Two Santa Clauses had gone mainstream. Never again would Republicans worry about the debt or deficit when they were in office; and they knew well how to scream hysterically about it as soon as Democrats took power.
George W. Bush embraced the Two Santa Claus Theory with gusto, ramming through huge tax cuts -- particularly a cut to the capital gains tax rate on people like himself who made their principle income from sitting around the mailbox waiting for their dividend or capital gains checks to arrive -- and blew out federal spending.
Bush, with his wars, even out-spent Reagan, which nobody had ever thought would again be possible. And it all seemed to be going so well, just as it did in the early 1920s when a series of three consecutive Republican presidents cut income taxes on the uber-rich from over 70 percent to under 30 percent.
In 1929, pretty much everybody realized that instead of building factories with all that extra money, the rich had been pouring it into the stock market, inflating a bubble that -- like an inexorable law of nature -- would have to burst.
But the people who remembered that lesson were mostly all dead by 2005, when Jude Wanniski died and George Gilder celebrated the Reagan/Bush supply-side-created bubble economies in a Wall Street Journal eulogy:
"...Jude's charismatic focus on the tax on capital gains redeemed the fiscal policies of four administrations. ... Unbound by zero-sum economics, Jude forged the golden gift of a profound and passionate argument that the establishments of the mold must finally give way to the powers of the mind. ... He audaciously defied all the Buffetteers of the trade gap, the moldy figs of the Phillips Curve, the chic traders in money and principle, even the stultifying pillows of the Nobel Prize."
In reality, his tax cuts did what they have always done over the past 100 years -- they initiated a bubble economy that would let the very rich skim the cream off the top just before the ceiling crashed in on working people. Just like today.
The Republicans got what they wanted from Wanniski's work. They held power for 30 years, made themselves trillions of dollars, and cut organized labor's representation in the workplace from around 25 percent when Reagan came into office to around 6 [percent] of the non-governmental workforce today.
Over time, and without raising the cap, Social Security will face an easily-solved crisis, and the GOP's plan is for force Democrats to become the anti-Santa, yet again. If the GOP-controlled Congress continues to refuse to require rich people to pay into Social Security (any income over $128,000 is SS-tax-free), either benefits will be cut or the retirement age will have to be raised to over 70.

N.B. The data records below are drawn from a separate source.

Simulation summary

formula; symmetry; method; result; expt.
Ta2CaO6; C2/m; HSE06; computed band gap 5.9 eV; Ta2CaO6 (phase not stated): band gap = 4.0 eV
PaNiLiS3; P2_1/m; r2SCAN; formation enthalpy -1.4 eV atom⁻¹; -
CoSi4; P3_121; r2SCAN; "real dielectric function ε_1(633 nm) 24; ε_2 at 633 nm 28"; -
Ni2Pt3O8; C2/m; r2SCAN+U; largest magnetic moment from the spin density integrated over an atomic sphere 1.65 μ_B; -
SrHfTaIr2; I-4m2; r2SCAN; "ħω_p 3.12 eV; Fermi velocity v_F (rms) 3.73 ×10⁵ m/s; product of electrical resistivity ρ and carrier mean free path λ 19.9 ×10⁻¹⁶ Ω m²; lowest Drude plasma frequency 3.03 eV; maximum plasma energy ħω_p 3.29 eV; resistivity × MFP along the best axis 16.1 ×10⁻¹⁶ Ω m²"; -
MoFeSr4O8; C2/m; r2SCAN+U; elastic constant C46 -4.5 GPa; -
Rh4NiNb4; I4/mmm; r2SCAN; "real dielectric function ε_1(633 nm) 8.7; ε_2 at 633 nm 36"; -
RhCoSrGe2; I-4m2; r2SCAN; "zz component of the Sr electric-field-gradient tensor in its principal axis system -4.45 ×10²¹ V/m²; EFG asymmetry parameter η at the Sr site 0.01; absolute value of eQV_zz/h at the strontium nucleus 32.8 MHz; highest zero-field quadrupole resonance frequency of the Sr nuclei 5.47 MHz; zz component of the Co electric-field-gradient tensor in its principal axis system -2.93 ×10²¹ V/m²; EFG asymmetry parameter η at the Co site 0.11"; -
InAu5Sr; I-4m2; r2SCAN; "partial DOS of Sr 4d states at E_F per eV and Sr atom 0.41; partial DOS of Au 5d states at E_F per eV and Au atom 0.058; partial DOS of In 5s states at E_F per eV and In atom 0.075; partial DOS of In 5p states at E_F per eV and In atom 0.32"; -
Mg3RhSn; Cmcm; r2SCAN; total DOS at the Fermi energy calculated with SOC 0.40 per eV per atom; -
Ni4PdAlP; P4/mmm; r2SCAN; "hyperbolic spectral bandwidth Δ(ħω) 0.00 eV; ⟨ε_2^inter⟩ (800–2500 nm) 44"; -
NbKOI4; C2; r2SCAN+rVV10; "ΔE_hull 11 meV atom⁻¹; energy of cohesion 3.67 eV atom⁻¹; mass per unit volume 4.74 g/cm^3; heat of formation with spin-orbit effects included -1.326 eV atom⁻¹"; -
(C3H5ON2)(NO3); Cc; r2SCAN+rVV10; "average QTAIM atomic volume of C 9.2 Å3; average QTAIM atomic volume of H 3.6 Å3; average QTAIM atomic volume of O 15.1 Å3; average QTAIM atomic volume of N 9.4 Å3"; -
NbZr3Te8; R-3m; r2SCAN+rVV10; "real dielectric function ε_1(633 nm) 2.5; ε_2 at 633 nm 5.0"; -
AgBaPoF; P4/nmm; r2SCAN+rVV10; "zz component of the Po electric-field-gradient tensor in its principal axis system 16.9 ×10²¹ V/m²; EFG asymmetry parameter η at the Po site 0.00; zz component of the F electric-field-gradient tensor in its principal axis system -0.66 ×10²¹ V/m²; EFG asymmetry parameter η at the F site 0.00"; -
Mn2La3Sb3O14; R-3m; r2SCAN+U; "elastic constant C11 270 GPa; elastic constant C12 103 GPa; elastic constant C13 111 GPa; elastic constant C33 273 GPa; elastic constant C44 84.1 GPa; elastic constant C14 8.0 GPa"; -
SrPdUO6; P-31c; r2SCAN; electron effective mass m* 7.70 m0; -
Tc(SO4)2; C2/c; r2SCAN+rVV10; "zz component of the Tc electric-field-gradient tensor in its principal axis system 4.46 ×10²¹ V/m²; EFG asymmetry parameter η at the Tc site 0.25; absolute value of eQV_zz/h at the technetium nucleus 13.9 MHz; highest zero-field quadrupole resonance frequency of the Tc nuclei 2.31 MHz; zz component of the S electric-field-gradient tensor in its principal axis system -5.30 ×10²¹ V/m²; EFG asymmetry parameter η at the S site 0.14"; -
CoBiLiF6; P-31c; HSE06; "computed E_g^dir 5.06 eV; computed energy gap including spin-orbit interaction 4.54 eV"; -
Zr2CO; R-3m; r2SCAN; DOS at the Fermi level 0.26 per eV per atom; -
La2YRhO6; P21/c; r2SCAN; "elastic constant C44 61.5 GPa; elastic constant C55 44.7 GPa; elastic constant C66 97.9 GPa; elastic constant C15 -4.9 GPa; elastic constant C25 -0.8 GPa; elastic constant C35 2.2 GPa"; -
Y2CuAu; P21/m; r2SCAN; "Y 4d orbital occupancy per atom 2.1; barycentre of the filled part of the Y 4d band referenced to the Fermi energy -2.10 eV; Cu 3d orbital occupancy per atom 9.7; barycentre of the filled part of the Cu 3d band referenced to the Fermi energy -3.18 eV; Au 5d orbital occupancy per atom 9.5; barycentre of the filled part of the Au 5d band referenced to the Fermi energy -5.40 eV"; -
GaRhTa; P-62m; r2SCAN; compression modulus 219 GPa; -
Hf3Pt2CuZn3; P-62m; r2SCAN; DOS at the Fermi level 0.60 per eV per atom; -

The GOP plan is to use this unnecessary, manufactured crisis as an opening to "reform" Social Security -- translated: cut and privatize. Thus, forcing Democrats to become the Social Security anti-Santa a different way.
When this happens, Democrats must remember Jude Wanniski, and accept neither the cut to disability payments nor the entree to Social Security "reform." They must demand the "cap" be raised, as Bernie Sanders proposed and the Democratic Party adopted in its 2016 platform.
And, hopefully, some of our media will begin to call the GOP out on the Two Santa Clauses program. It's about time that Americans realized the details of the scam that's been killing wages and enriching billionaires for nearly four decades.